= TASK INSTRUCTIONS =
From the listing below, extract every line in which the word "hexagonal" appears.
=== INPUT MATERIAL ===
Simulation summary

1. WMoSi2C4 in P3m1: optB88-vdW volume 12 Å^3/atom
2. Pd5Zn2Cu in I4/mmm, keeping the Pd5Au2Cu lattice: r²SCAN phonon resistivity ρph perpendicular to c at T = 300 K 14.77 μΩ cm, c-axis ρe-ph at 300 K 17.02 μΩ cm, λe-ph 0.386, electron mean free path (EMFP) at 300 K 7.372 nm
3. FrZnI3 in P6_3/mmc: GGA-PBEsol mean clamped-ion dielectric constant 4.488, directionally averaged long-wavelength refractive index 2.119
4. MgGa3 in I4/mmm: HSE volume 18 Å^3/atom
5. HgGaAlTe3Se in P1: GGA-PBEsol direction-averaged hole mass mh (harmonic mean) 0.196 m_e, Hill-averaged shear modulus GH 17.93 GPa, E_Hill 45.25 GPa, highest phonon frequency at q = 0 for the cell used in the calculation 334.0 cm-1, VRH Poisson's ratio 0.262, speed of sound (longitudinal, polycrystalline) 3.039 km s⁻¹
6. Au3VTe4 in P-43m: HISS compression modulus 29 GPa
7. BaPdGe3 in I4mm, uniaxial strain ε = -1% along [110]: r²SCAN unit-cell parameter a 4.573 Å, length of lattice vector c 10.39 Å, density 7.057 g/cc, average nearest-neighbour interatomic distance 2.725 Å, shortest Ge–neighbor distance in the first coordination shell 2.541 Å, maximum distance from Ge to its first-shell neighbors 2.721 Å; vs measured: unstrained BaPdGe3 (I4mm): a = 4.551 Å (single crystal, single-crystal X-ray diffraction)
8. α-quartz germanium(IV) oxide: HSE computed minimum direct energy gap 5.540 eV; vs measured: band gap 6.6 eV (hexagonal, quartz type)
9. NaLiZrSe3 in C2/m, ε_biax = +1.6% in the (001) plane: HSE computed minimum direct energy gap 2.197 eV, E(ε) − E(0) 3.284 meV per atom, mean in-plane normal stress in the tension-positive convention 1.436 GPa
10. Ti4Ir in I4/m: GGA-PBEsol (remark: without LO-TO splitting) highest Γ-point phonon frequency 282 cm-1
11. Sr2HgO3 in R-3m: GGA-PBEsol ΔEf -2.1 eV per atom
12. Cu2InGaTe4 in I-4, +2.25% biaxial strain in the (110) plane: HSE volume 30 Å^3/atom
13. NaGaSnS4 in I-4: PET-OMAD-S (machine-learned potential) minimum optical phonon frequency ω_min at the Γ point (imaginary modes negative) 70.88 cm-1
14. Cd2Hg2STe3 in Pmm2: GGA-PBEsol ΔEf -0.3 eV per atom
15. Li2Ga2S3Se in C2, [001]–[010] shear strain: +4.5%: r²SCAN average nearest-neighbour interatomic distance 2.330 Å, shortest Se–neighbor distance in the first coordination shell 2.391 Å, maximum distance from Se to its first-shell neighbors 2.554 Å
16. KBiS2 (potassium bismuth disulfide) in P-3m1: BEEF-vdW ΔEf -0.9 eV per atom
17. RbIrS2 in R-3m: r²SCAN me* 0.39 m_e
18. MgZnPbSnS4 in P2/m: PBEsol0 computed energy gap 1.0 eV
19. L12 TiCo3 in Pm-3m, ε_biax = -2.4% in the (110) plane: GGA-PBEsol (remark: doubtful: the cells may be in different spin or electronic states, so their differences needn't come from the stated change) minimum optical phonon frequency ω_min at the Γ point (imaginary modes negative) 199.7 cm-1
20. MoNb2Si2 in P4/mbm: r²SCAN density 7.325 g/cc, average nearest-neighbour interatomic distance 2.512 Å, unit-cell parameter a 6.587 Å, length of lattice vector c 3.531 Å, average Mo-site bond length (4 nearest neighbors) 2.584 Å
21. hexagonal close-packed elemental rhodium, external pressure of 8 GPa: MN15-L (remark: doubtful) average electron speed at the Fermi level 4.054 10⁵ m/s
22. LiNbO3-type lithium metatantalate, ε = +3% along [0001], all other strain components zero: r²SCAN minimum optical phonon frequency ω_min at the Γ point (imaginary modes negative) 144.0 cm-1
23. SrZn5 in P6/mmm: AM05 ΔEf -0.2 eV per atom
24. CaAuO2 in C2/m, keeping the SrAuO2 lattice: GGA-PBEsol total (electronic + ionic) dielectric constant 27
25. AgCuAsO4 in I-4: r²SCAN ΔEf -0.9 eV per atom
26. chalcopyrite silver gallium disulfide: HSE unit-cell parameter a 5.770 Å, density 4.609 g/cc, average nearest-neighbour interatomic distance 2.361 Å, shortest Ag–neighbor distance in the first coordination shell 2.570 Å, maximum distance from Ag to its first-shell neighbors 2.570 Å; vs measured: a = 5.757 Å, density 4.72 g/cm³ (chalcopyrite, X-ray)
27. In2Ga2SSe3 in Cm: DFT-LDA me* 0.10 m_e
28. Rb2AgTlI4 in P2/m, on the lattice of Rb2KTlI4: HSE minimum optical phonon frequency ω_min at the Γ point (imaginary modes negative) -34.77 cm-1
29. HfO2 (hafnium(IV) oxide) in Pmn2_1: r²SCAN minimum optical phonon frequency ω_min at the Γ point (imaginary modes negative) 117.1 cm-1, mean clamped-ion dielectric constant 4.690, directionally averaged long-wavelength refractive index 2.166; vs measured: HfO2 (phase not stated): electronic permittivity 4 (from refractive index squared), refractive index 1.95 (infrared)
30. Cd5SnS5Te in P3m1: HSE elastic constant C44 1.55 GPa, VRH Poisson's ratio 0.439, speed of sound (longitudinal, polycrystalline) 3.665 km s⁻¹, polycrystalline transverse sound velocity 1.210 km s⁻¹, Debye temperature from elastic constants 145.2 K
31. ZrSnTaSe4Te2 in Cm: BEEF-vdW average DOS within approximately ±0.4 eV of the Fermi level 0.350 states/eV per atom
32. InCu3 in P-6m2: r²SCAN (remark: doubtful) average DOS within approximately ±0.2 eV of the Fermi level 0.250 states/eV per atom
===
=== INPUT MATERIAL ===
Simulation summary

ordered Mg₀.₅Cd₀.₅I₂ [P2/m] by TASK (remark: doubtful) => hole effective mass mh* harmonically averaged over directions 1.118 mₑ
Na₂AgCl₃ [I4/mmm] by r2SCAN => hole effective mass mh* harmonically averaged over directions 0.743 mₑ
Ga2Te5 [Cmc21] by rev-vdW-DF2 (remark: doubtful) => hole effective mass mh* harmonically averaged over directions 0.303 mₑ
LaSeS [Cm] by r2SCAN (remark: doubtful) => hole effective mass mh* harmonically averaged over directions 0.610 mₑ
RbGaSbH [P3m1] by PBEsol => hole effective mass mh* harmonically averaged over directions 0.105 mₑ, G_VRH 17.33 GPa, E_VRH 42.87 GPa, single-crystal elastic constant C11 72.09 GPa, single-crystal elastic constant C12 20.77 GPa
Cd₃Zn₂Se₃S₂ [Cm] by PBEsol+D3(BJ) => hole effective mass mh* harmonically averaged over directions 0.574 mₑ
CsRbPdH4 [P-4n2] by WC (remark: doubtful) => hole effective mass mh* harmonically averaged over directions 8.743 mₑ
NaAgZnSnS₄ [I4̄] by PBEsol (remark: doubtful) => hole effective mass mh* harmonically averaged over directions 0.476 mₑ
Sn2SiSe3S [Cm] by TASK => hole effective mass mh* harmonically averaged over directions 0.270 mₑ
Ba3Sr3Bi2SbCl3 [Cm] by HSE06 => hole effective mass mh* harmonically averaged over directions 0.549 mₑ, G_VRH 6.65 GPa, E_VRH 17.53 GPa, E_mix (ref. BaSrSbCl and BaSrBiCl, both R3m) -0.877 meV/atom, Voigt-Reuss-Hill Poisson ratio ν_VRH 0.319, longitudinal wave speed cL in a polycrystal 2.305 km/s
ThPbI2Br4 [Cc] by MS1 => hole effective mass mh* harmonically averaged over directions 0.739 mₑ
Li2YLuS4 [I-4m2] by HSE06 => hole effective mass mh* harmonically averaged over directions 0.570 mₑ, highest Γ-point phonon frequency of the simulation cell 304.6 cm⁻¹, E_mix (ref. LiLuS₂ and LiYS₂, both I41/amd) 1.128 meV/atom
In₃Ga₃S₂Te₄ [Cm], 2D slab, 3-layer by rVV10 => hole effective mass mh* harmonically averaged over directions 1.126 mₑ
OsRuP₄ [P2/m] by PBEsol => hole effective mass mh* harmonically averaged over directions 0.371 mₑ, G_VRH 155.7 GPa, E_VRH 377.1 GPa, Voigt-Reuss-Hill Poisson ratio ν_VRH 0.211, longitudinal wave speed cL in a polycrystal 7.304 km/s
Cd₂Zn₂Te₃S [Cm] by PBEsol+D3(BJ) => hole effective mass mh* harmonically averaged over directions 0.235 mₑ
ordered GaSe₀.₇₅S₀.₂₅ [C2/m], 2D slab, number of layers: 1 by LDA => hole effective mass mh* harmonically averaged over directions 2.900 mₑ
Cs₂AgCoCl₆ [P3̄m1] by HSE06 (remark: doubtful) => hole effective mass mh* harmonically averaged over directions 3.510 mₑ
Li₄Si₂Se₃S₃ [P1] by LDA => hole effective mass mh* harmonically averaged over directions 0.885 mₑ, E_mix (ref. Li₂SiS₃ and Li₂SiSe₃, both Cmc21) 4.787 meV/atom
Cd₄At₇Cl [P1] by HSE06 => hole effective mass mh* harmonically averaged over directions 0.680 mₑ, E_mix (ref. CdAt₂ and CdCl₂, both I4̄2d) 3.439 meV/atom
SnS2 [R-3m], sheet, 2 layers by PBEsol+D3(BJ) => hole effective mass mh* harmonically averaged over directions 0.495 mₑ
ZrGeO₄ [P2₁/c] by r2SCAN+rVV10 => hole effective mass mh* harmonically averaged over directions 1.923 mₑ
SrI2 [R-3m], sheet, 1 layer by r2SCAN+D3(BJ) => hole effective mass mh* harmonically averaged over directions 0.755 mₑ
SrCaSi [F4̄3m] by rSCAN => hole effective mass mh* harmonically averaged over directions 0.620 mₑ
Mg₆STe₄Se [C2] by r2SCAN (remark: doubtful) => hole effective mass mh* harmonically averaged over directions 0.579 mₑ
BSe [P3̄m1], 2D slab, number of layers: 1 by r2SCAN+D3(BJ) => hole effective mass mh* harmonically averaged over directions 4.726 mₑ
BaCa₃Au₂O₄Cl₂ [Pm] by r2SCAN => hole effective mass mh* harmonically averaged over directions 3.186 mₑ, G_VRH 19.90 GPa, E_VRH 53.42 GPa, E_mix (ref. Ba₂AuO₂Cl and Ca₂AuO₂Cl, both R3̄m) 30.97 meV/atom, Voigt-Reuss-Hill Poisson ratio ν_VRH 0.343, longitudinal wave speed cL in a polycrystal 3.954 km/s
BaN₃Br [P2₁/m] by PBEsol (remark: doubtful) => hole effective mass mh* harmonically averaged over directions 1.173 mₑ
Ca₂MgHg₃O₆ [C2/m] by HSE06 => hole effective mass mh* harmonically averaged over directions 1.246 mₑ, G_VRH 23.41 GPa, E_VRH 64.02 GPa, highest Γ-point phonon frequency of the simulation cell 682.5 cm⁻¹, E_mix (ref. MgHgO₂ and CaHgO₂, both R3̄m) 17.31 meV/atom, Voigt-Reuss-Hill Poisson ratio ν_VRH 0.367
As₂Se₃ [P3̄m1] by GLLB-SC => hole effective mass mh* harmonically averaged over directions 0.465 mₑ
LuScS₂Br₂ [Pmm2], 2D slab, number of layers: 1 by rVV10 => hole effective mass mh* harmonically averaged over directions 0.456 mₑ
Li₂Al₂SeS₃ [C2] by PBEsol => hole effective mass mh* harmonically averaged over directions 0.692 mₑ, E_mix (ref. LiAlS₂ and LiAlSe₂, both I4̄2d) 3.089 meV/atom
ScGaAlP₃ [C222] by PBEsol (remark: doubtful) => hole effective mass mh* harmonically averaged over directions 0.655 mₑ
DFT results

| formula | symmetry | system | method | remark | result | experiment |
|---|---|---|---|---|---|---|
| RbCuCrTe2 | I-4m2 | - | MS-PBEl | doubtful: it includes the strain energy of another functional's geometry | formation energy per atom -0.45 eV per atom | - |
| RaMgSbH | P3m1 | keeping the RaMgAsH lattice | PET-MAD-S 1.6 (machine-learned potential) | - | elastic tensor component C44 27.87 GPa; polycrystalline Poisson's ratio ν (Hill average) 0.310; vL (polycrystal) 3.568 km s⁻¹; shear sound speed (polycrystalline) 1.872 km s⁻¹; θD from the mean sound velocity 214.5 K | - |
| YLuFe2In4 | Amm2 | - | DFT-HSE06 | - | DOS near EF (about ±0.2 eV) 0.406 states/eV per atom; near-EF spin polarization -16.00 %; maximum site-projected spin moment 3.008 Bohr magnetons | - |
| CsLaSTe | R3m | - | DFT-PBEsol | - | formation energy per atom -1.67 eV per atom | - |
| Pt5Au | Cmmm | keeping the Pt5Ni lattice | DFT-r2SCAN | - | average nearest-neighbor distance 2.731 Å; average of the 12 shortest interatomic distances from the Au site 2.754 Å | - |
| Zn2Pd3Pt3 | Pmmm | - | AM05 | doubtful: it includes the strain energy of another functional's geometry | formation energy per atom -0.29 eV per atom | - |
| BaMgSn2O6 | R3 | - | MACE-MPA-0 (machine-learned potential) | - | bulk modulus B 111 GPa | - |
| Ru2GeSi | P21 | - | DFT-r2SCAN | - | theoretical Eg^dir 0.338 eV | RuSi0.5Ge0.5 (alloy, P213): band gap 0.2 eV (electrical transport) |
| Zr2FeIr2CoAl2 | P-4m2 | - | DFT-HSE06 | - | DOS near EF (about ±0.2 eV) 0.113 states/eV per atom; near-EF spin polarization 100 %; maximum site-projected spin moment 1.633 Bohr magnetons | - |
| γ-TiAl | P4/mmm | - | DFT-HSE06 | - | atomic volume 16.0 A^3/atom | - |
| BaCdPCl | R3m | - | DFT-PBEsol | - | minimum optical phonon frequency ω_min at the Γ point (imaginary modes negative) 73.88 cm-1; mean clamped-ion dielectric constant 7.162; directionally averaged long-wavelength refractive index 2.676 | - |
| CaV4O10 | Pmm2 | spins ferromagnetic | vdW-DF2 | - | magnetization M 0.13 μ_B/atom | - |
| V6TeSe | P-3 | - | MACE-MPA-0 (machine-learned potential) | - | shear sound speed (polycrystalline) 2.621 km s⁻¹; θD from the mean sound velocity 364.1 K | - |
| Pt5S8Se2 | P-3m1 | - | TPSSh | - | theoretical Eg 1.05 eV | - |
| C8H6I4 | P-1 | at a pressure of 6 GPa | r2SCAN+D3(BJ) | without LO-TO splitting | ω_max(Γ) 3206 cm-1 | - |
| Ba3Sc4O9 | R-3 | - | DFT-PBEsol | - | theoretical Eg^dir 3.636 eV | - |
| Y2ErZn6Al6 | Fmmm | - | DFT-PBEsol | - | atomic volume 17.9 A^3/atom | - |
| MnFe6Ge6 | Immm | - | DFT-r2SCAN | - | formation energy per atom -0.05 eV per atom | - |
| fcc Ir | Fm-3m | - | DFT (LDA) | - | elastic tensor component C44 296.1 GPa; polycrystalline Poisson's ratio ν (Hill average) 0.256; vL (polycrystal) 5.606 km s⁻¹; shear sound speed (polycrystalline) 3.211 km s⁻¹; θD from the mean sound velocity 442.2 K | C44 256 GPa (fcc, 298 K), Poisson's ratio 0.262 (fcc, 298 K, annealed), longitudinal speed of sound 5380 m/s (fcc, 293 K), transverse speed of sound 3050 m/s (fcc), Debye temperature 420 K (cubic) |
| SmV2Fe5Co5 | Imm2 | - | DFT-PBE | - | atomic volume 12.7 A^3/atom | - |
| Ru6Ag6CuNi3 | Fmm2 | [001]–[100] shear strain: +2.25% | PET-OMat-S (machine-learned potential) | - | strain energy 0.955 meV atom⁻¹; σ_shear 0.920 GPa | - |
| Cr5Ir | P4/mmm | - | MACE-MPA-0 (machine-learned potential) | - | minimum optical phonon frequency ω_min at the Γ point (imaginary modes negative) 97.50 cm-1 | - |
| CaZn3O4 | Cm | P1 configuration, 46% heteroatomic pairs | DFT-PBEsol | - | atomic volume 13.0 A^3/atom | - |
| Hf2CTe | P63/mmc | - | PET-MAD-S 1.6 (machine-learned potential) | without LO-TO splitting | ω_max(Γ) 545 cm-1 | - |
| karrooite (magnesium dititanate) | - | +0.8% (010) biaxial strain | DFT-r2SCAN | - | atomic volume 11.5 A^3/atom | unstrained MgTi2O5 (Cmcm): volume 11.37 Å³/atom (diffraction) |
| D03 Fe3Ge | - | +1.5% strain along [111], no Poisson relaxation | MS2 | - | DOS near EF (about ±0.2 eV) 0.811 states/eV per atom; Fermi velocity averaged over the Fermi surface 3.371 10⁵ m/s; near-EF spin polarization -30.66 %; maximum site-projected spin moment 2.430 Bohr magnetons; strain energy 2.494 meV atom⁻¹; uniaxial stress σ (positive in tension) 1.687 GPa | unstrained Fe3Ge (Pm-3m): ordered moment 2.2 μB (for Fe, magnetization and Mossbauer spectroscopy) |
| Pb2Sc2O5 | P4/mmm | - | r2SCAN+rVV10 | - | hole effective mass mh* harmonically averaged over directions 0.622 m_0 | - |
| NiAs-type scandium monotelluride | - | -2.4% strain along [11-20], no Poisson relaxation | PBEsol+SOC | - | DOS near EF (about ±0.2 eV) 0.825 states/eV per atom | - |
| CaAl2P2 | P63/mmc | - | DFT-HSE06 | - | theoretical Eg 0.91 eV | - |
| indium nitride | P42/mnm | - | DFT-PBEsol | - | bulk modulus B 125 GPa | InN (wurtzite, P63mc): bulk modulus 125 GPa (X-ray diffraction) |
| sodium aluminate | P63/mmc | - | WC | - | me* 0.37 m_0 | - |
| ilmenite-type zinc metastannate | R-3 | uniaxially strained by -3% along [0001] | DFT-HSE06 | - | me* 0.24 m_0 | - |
===
= ANSWER TO THE EXERCISE =
8. α-quartz germanium(IV) oxide: HSE computed minimum direct energy gap 5.540 eV; vs measured: band gap 6.6 eV (hexagonal, quartz type)
21. hexagonal close-packed elemental rhodium, external pressure of 8 GPa: MN15-L (remark: doubtful) average electron speed at the Fermi level 4.054 10⁵ m/s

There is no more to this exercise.